**EXERCISE BRIEF**
Which three class names does the dataset in the MICE imputation post have?

====== EXCERPT PROVIDED

Search code examples
rdatabasestatisticsimputationr-mice

MICE imputation


I have a dataset like this

structure(list(age = c(20, 21, 30, NA, NA, NA, 50, 61, 60, 63, 
NA, NA, NA), sex = c(NA, 0, NA, 1, NA, 1, 0, NA, NA, NA, NA, 
0, 1), diabetes = c(NA, NA, 1, 1, NA, 1, NA, 1, 1, 1, 0, 0, NA
), hypertension = c(1, NA, 0, 0, 0, 1, 1, 1, 1, 0, 0, 0, 1), 
    hypercholesterolemia = c(1, 1, NA, 1, 0, 0, NA, 1, NA, 1, 
    0, 0, 0)), class = c("tbl_df", "tbl", "data.frame"), row.names = c(NA, 
-13L))

============
====== DATA SECTION

DFT results

Calculations on Al6 Cu2 Pt3 Rh1 (space group I4mm, no. 107) (under biaxial strain of -2% in the (001) plane) with PET-OMat-S (machine-learned potential) yield a volume of 14.0 Å³ per atom. Calculations on Br1 I1 P2 Pb4 (space group P2/m, no. 10) with r2SCAN meta-GGA yield a volume of 30.8 Å³ per atom. With HSE06 hybrid DFT, we obtain for Al5P4Sb (space group I-4) a volume of 22.0 Å³ per atom. With GGA-PBEsol, we obtain for Ca1 F6 In1 Mn1 (space group P312, no. 149) (remark: doubtful) a volume of 16.6 Å³ per atom. With r2SCAN+D3(BJ)-ATM, we obtain for Mg2ScWO6 (space group C2/m) a volume of 11.0 Å³ per atom. Calculations on In1 Sb1 Sn1 (space group P3m1, no. 156) (uniaxially strained by +1.5% along [0001]) with r2SCAN meta-GGA yield a volume of 29.7 Å³ per atom. With PET-OMAD-S+D3(BJ) (machine-learned potential), we obtain for Se1 Te2 (space group R3m, no. 160) (under biaxial strain of +2.4% in the (0001) plane) a volume of 27.6 Å³ per atom. With WC, we obtain for wurtzite ZnSe (space group P6_3mc, no. 186) (under biaxial strain of -3% in the (10-10) plane) a volume of 22.3 Å³ per atom. In experiments on unstrained ZnSe (P63mc), the volume is 22.39 Å³/atom (diffraction). With EAM (force field), we obtain for Pd1 Pt6 Ti1 (space group P4/mmm, no. 123) (under biaxial strain of +2% in the (001) plane) a volume of 15.4 Å³ per atom. Calculations on Al1 B4 P5 (space group R3m, no. 160) with HISS yield a volume of 13.0 Å³ per atom. With r2SCAN meta-GGA, we obtain for Br1 Cl3 Na4 (space group Amm2, no. 38) a volume of 31.9 Å³ per atom. Calculations on InGa3P4 (space group P3m1) (-2.4% biaxial strain in the (10-10) plane) with GFN1-xTB (tight binding) yield a volume of 22.5 Å³ per atom.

============

**TASK OUTPUT**
"tbl_df", "tbl" and "data.frame"